== THE PROBLEM ==
In the data below, one line contains "Y 3.923 3.933 7.842" and a later one contains "Y 0.005 3.931 11.784". Print both, with every line between them, exactly and alone.

◇ ◇ ◇ ◇ ◇

Relaxed structures: ZrTiN2

Films of ZrTiN2 with (010) faces were cut to different thicknesses. Each has the bulk's composition, and bare surfaces. The in-plane lattice was held at the bulk's, and all atoms relaxed.

The (010) surface of ZrTiN2 (Pmmn), 4.4 Å film, relaxed in PBEsol (Quantum ESPRESSO):
8
Lattice="6.2057 0 0 0 3.0972 0 0 0 15.2077" pbc="T T F"
Zr 5.412 0 6.521
N 0.847 1.549 6.527
N 3.798 1.549 6.48
Ti 2.347 0 6.666
Ti 3.859 1.549 8.541
N 2.407 0 8.728
N 5.359 0 8.681
Zr 0.794 1.549 8.687

The (010) surface of ZrTiN2 (Pmmn), 6.6 Å film, relaxed in PBEsol (Quantum ESPRESSO):
12
Lattice="6.2057 0 0 0 3.0972 0 0 0 17.4154" pbc="T T F"
N 0.842 1.549 6.413
N 3.803 1.549 6.477
Zr 5.412 0 6.578
Ti 2.341 0 6.708
N 2.402 0 8.708
N 5.354 0 8.708
Zr 0.799 1.549 8.708
Ti 3.85 1.549 8.708
Ti 2.341 0 10.707
Zr 5.412 0 10.837
N 3.803 1.549 10.938
N 0.842 1.549 11.003

The (010) surface of ZrTiN2 (Pmmn), 8.8 Å film, relaxed in PBEsol (Quantum ESPRESSO):
16
Lattice="6.2057 0 0 0 3.0972 0 0 0 19.623" pbc="T T F"
N 0.843 1.549 6.447
N 3.801 1.549 6.522
Zr 5.415 0 6.553
Ti 2.327 0 6.716
N 5.354 0 8.646
N 2.412 0 8.733
Zr 0.814 1.549 8.734
Ti 3.836 1.549 8.747
Ti 2.37 0 10.876
Zr 5.392 0 10.889
N 3.794 1.549 10.89
N 0.852 1.549 10.977
Ti 3.879 1.549 12.907
N 2.405 0 13.101
Zr 0.791 1.549 13.07
N 5.363 0 13.176

Relaxed structures: WMoS2Se2

In WMoS2Se2, every W atom was replaced by Ti, Ta or Re. Each began in the structure of WMoS2Se2, and the atoms and the lattice relaxed within its symmetry.

TiMoS2Se2 (P3m1), relaxed in PBE+D3(BJ) (GPAW):
{"group": "P3m1", "cell": {"a": 3.28, "c": 24.49}, "sites": [["Mo", "1a", 0, 0, 0.6228], ["Mo", "1b", "1/3", "2/3", 0.3714], ["S", "1a", 0, 0, 0.31], ["S", "1b", "1/3", "2/3", 0.1934], ["S", "1b", "1/3", "2/3", 0.5606], ["S", "1b", "1/3", "2/3", 0.685], ["Se", "1a", 0, 0, 0.4403], ["Se", "1a", 0, 0, 0.8048], ["Se", "1a", 0, 0, 0.9409], ["Se", "1b", "1/3", "2/3", 0.064], ["Ti", "1a", 0, 0, 0.1339], ["Ti", "1b", "1/3", "2/3", 0.873]]}

TaMoS2Se2 (P3m1), relaxed in PBE+D3(BJ) (GPAW):
{"group": "P3m1", "cell": {"a": 3.287, "c": 24.713}, "sites": [["Mo", "1a", 0, 0, 0.6221], ["Mo", "1b", "1/3", "2/3", 0.3729], ["S", "1a", 0, 0, 0.312], ["S", "1b", "1/3", "2/3", 0.196], ["S", "1b", "1/3", "2/3", 0.5605], ["S", "1b", "1/3", "2/3", 0.6837], ["Se", "1a", 0, 0, 0.441], ["Se", "1a", 0, 0, 0.8019], ["Se", "1a", 0, 0, 0.942], ["Se", "1b", "1/3", "2/3", 0.0625], ["Ta", "1a", 0, 0, 0.1334], ["Ta", "1b", "1/3", "2/3", 0.8721]]}

ReMoS2Se2 (P3m1), unstable to distortion according to a learned potential, relaxed in PBE+D3(BJ) (GPAW):
{"group": "P3m1", "cell": {"a": 3.177, "c": 24.818}, "sites": [["Mo", "1a", 0, 0, 0.6233], ["Mo", "1b", "1/3", "2/3", 0.3721], ["Re", "1a", 0, 0, 0.1336], ["Re", "1b", "1/3", "2/3", 0.8725], ["S", "1a", 0, 0, 0.31], ["S", "1b", "1/3", "2/3", 0.1934], ["S", "1b", "1/3", "2/3", 0.5605], ["S", "1b", "1/3", "2/3", 0.6862], ["Se", "1a", 0, 0, 0.4416], ["Se", "1a", 0, 0, 0.8032], ["Se", "1a", 0, 0, 0.9432], ["Se", "1b", "1/3", "2/3", 0.0604]]}

TiMoS2Se2 (P3m1), held on the lattice of WMoS2Se2, relaxed in PBE+D3(BJ) (GPAW):
{"group": "P3m1", "cell": {"a": 3.212, "c": 24.845}, "sites": [["Mo", "1a", 0, 0, 0.6222], ["Mo", "1b", "1/3", "2/3", 0.3716], ["S", "1a", 0, 0, 0.3101], ["S", "1b", "1/3", "2/3", 0.1939], ["S", "1b", "1/3", "2/3", 0.56], ["S", "1b", "1/3", "2/3", 0.6844], ["Se", "1a", 0, 0, 0.4405], ["Se", "1a", 0, 0, 0.8043], ["Se", "1a", 0, 0, 0.9411], ["Se", "1b", "1/3", "2/3", 0.0645], ["Ti", "1a", 0, 0, 0.1345], ["Ti", "1b", "1/3", "2/3", 0.8729]]}

Relaxed crystal structures

K2SnF6 (P-3m1), relaxed in r2SCAN:
{"group": "P-3m1", "cell": {"a": 5.859, "c": 4.614}, "sites": [["K", "2d", "1/3", "2/3", 0.3011], ["Sn", "1a", 0, 0, 0], ["F", "6i", 0.1631, 0.8369, 0.767]]}

Rb2SiF6 (P-3m1), relaxed in PBEsol:
{"group": "P-3m1", "cell": {"a": 5.726, "c": 4.791}, "sites": [["Rb", "2d", "1/3", "2/3", 0.2975], ["Si", "1a", 0, 0, 0], ["F", "6i", 0.1418, 0.8582, 0.7974]]}

K2SiF6 (P-3m1), relaxed in PBEsol:
{"group": "P-3m1", "cell": {"a": 5.517, "c": 4.632}, "sites": [["K", "2d", "1/3", "2/3", 0.2953], ["Si", "1a", 0, 0, 0], ["F", "6i", 0.1471, 0.8529, 0.791]]}

Relaxed structures from a DFT study of Al vacancy in Al2Y (Fd-3m)

They can include metastable forms and reference structures, such as a clean host or a free molecule. Learned potentials proposed many of the starting structures, and made any amorphous part.

A periodic cell (Al63Y32), relaxed in r2SCAN:
95
Lattice="7.8549 7.8549 7.8549 -7.8549 7.8549 7.8549 7.8549 -7.8549 7.8549" pbc="T T T"
Y 1.958 1.935 1.958
Al 2.946 -2.946 2.946
Al -0.981 0.982 2.946
Y 3.923 0.013 3.923
Y -0.029 3.921 3.934
Al 4.912 -2.942 4.912
Al 0.974 0.985 4.91
Al 2.95 2.969 4.886
Al -2.947 4.906 4.915
Y 5.895 -5.886 5.895
Y 1.968 -1.963 5.886
Y 5.898 1.957 5.898
Y 1.958 5.897 5.921
Al 6.89 -2.94 6.889
Al 4.911 -0.981 6.873
Al 2.951 0.998 6.857
Al 0.974 2.945 6.87
Al -0.981 4.909 6.873
Al 6.857 4.904 6.857
Al -2.944 6.875 6.873
Y 7.848 0.007 7.848
Y 3.923 3.933 7.842
Y 3.929 -3.924 7.86
Y 0.006 0.003 7.852
Y 7.852 7.85 7.852
Y -0.003 7.858 7.86
Al 6.877 -4.918 8.836
Al 2.95 -0.98 8.835
Al 4.911 0.982 8.836
Al -0.981 2.944 8.835
Al 6.873 2.944 8.836
Al 0.977 4.912 8.839
Al 8.835 4.906 8.835
Al -4.912 6.871 8.832
Al 2.943 6.878 8.839
Al 4.911 8.837 8.835
Al 8.861 -2.942 8.86
Y 5.905 -1.969 9.824
Y 1.968 1.969 9.818
Y 9.824 1.951 9.824
Y -1.968 5.892 9.823
Y 5.887 5.888 9.818
Y 1.963 9.823 9.822
Al 2.946 -2.946 10.801
Al 0.984 -0.977 10.798
Al 8.86 -1.005 10.797
Al -0.982 0.982 10.801
Al 6.89 0.966 10.795
Al -2.94 2.947 10.804
Al 4.912 2.943 10.797
Al 2.946 4.909 10.801
Al 0.98 6.875 10.804
Al 8.832 6.871 10.798
Al -0.998 8.853 10.806
Al 4.908 10.795 10.804
Y 3.929 -0.005 11.779
Y 11.789 0.029 11.789
Y 0.005 3.931 11.784
Y 7.86 3.926 11.779
Y 3.924 7.85 11.784
Al 12.742 -2.949 12.741
Al 6.877 -0.981 12.773
Al 0.981 0.982 12.766
Al 8.836 0.978 12.773
Al 2.949 2.94 12.763
Al 10.804 2.947 12.77
Al 4.915 4.906 12.763
Al -0.981 6.874 12.766
Al 6.873 6.874 12.766
Al 0.981 8.837 12.766
Al 2.942 10.798 12.767
Y 5.895 1.96 13.741
Y 5.887 9.815 13.75
Y 1.963 13.742 13.741
Y 1.969 5.886 13.759
Al 12.765 -0.974 14.725
Al 2.946 0.982 14.728
Al 10.801 0.981 14.728
Al 0.982 2.937 14.731
Al 8.836 2.944 14.728
Al 6.873 4.909 14.728
Al 4.918 6.874 14.731
Al 2.941 8.821 14.744
Al 0.981 10.799 14.728
Y 3.934 3.921 15.681
Y 3.924 11.781 15.715
Al 4.91 0.985 16.683
Al 6.87 2.945 16.683
Al 8.839 4.912 16.687
Al 2.942 6.85 16.715
Al 4.918 8.833 16.691
Y 5.92 5.897 17.668
Al 4.887 2.968 18.659
Y 7.843 3.933 19.632
Al 6.87 6.881 20.62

◇ ◇ ◇ ◇ ◇

== YOUR RESPONSE ==
Y 3.923 3.933 7.842
Y 3.929 -3.924 7.86
Y 0.006 0.003 7.852
Y 7.852 7.85 7.852
Y -0.003 7.858 7.86
Al 6.877 -4.918 8.836
Al 2.95 -0.98 8.835
Al 4.911 0.982 8.836
Al -0.981 2.944 8.835
Al 6.873 2.944 8.836
Al 0.977 4.912 8.839
Al 8.835 4.906 8.835
Al -4.912 6.871 8.832
Al 2.943 6.878 8.839
Al 4.911 8.837 8.835
Al 8.861 -2.942 8.86
Y 5.905 -1.969 9.824
Y 1.968 1.969 9.818
Y 9.824 1.951 9.824
Y -1.968 5.892 9.823
Y 5.887 5.888 9.818
Y 1.963 9.823 9.822
Al 2.946 -2.946 10.801
Al 0.984 -0.977 10.798
Al 8.86 -1.005 10.797
Al -0.982 0.982 10.801
Al 6.89 0.966 10.795
Al -2.94 2.947 10.804
Al 4.912 2.943 10.797
Al 2.946 4.909 10.801
Al 0.98 6.875 10.804
Al 8.832 6.871 10.798
Al -0.998 8.853 10.806
Al 4.908 10.795 10.804
Y 3.929 -0.005 11.779
Y 11.789 0.029 11.789
Y 0.005 3.931 11.784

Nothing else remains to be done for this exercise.